All That We See or Seem comes out tomorrow.
That is a series of words I never thought I’d get to write, for so many reasons.
I’ve posted before about my path to publishing. This isn’t going to be that. This is going to be simple, straight-up, gratitude.
I am really, really grateful.
I have two big dreams in life. A myriad of smaller ones, but just the two big ones. One of them is to have one of my books published.
One of my books is getting published tomorrow.
The first, the OG book, the one that started it all.
Dude, that means I’m 50% of the way through my life’s dreams! If I play my cards right, I can get the other knocked out of the park in another year or two, and then – coasting.

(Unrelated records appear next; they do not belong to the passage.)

Relaxed structures: amorphous SiO2/HfO2 with an oxide layer of 50% Sr and 50% Tc

Each slab has the added oxide between SiO2 below and HfO2 above. Learned potentials melted, quenched and relaxed it. DFT then relaxed only its middle, for up to 12 steps.

A slab (Hf24O114Si24Sr4Tc4), relaxed in r2SCAN:
170
Lattice="10.5 0 0 0 10.5 0 0 0 30" pbc="T T F"
O 1.223 1.496 5.033
O 0.797 4.043 5.026
O 8.543 4.627 5.002
O 10.306 6.548 5.024
O 3.434 2.932 5.317
O 5.775 4.204 5.263
O 0.224 9.252 5.362
Si 10.056 5 5.506
Si 1.808 2.898 5.642
Si 1.114 0.074 5.814
Si 7.151 4.893 5.826
O 6.842 6.506 5.858
O 2.092 7.518 5.854
Si 0.482 7.724 5.906
O 2.669 10.062 5.868
Si 4.738 3.371 6.22
O 4.549 8.046 6.164
Si 3.081 8.616 6.502
Si 5.918 7.465 6.795
O 5.706 2.26 6.99
O 10.038 4.964 7.138
O 0.391 0.531 7.183
O 1.788 3.089 7.28
O 7.397 4.171 7.273
O 6.677 8.809 7.277
O 8.363 1.619 7.368
O 4.088 4.281 7.416
O 0.072 7.45 7.482
Si 7.131 2.637 7.757
Si 9.507 0.617 7.99
O 1.87 5.605 8.142
O 5.611 6.534 8.088
O 2.691 8.867 8.067
O 8.942 9.605 8.095
Si 2.647 4.184 8.152
Si 0.286 5.98 8.162
Si 7.537 9.067 8.623
O 7.05 2.688 9.336
O 9.868 1.251 9.419
O 7.569 7.696 9.456
Si 2.659 9.498 9.545
O 6.666 10.179 9.486
O 3.957 10.477 9.516
O 10.135 5.674 9.598
Si 6.215 6.781 9.614
O 2.994 3.921 9.709
O 1.258 10.188 9.894
O 4.946 7.551 10.215
Si 5.333 0.063 10.342
Si 0.53 0.982 10.506
O 1.665 2.093 10.717
O 6.569 5.807 10.819
O 5.386 1.564 10.921
Si 6.789 2.353 10.867
O 2.81 8.547 10.868
O 9.565 3.268 10.985
Si 10.058 4.824 10.988
Si 2.23 3.548 11.084
O 1.115 4.668 11.463
Si 4.282 8.28 11.457
O 7.849 1.351 11.6
O 6.87 3.641 11.748
O 5.217 9.598 11.669
O 8.927 5.553 11.856
O 10.277 0.934 11.957
Si 7.351 5.144 12.114
Si 9.187 2.173 12.158
O 3.258 3.475 12.352
O 4.231 7.465 12.857
O 3.806 0.715 13.443
O 1.446 9.551 13.389
O 8.918 2.788 13.581
Tc 3.89 2.368 13.721
O 5.544 2.706 13.696
O 7.043 5.261 13.663
O 1.476 1.864 13.816
O 2.008 6.011 13.841
O 8.424 8.053 13.916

(I’m a little bit kidding.)
No, this is Step 1 of the book dream. It’s a big step, but it’s only the first one. There’s a whole path I want to walk down. A road that disappears into the reeds here and there, but I know it’s driveable. Or walkable. Or crawlable. One way or another, I want to go down that road.
But for the longest time, I was just kind of standing, peering down it. Wondering. Worrying. That first step was a difficult one for me. I’ve written two books since ATWSOS, and they were tricky in their own ways (I don’t think writing books will ever be an easy thing,) but they would not have happened if I had not pushed myself to finish that first book. If I hadn’t shown myself that it was possible. If I hadn’t stepped off the super safe, readily visible cross-street and onto the one that’s calling my name and pulling at my bones and keeping me up at night.
I am really freaking proud of this book. I am. But I know that it is not it for me. It is not the dream, the pinnacle, the culmination. It’s just the key that unlocked the door I’ve been too scared to go through for so many years.
I HAD A WHOLE ROAD METAPHOR GOING THERE. IT WAS SOLID. IT WAS GOLD. WHY DID I CHANGE IT TO A DOOR?
WELL, HERE WE ARE.
BACKSPACE IS FOR COWARDS.
Anyways, I’m grateful. For new roads, for unlocked doors. For the opportunities I have. For the love of words embedded way deep in me that drives me to want this as badly as I do.
So a preemptive happy birthday to my book baby. My firstborn. To Reeve and Bran and Arden and the thousands of secondary characters (only slight exaggeration) who sprang forth from my brain but feel so real to me.
I am full to the brim with hope for everything that will come next, but I will always be glad that this specific book was the first step, the key.
The <insert metaphor for new beginning here>.
Don’t try to figure out what other people want to hear from you; figure out what you have to say. It’s the one and only thing you have to offer.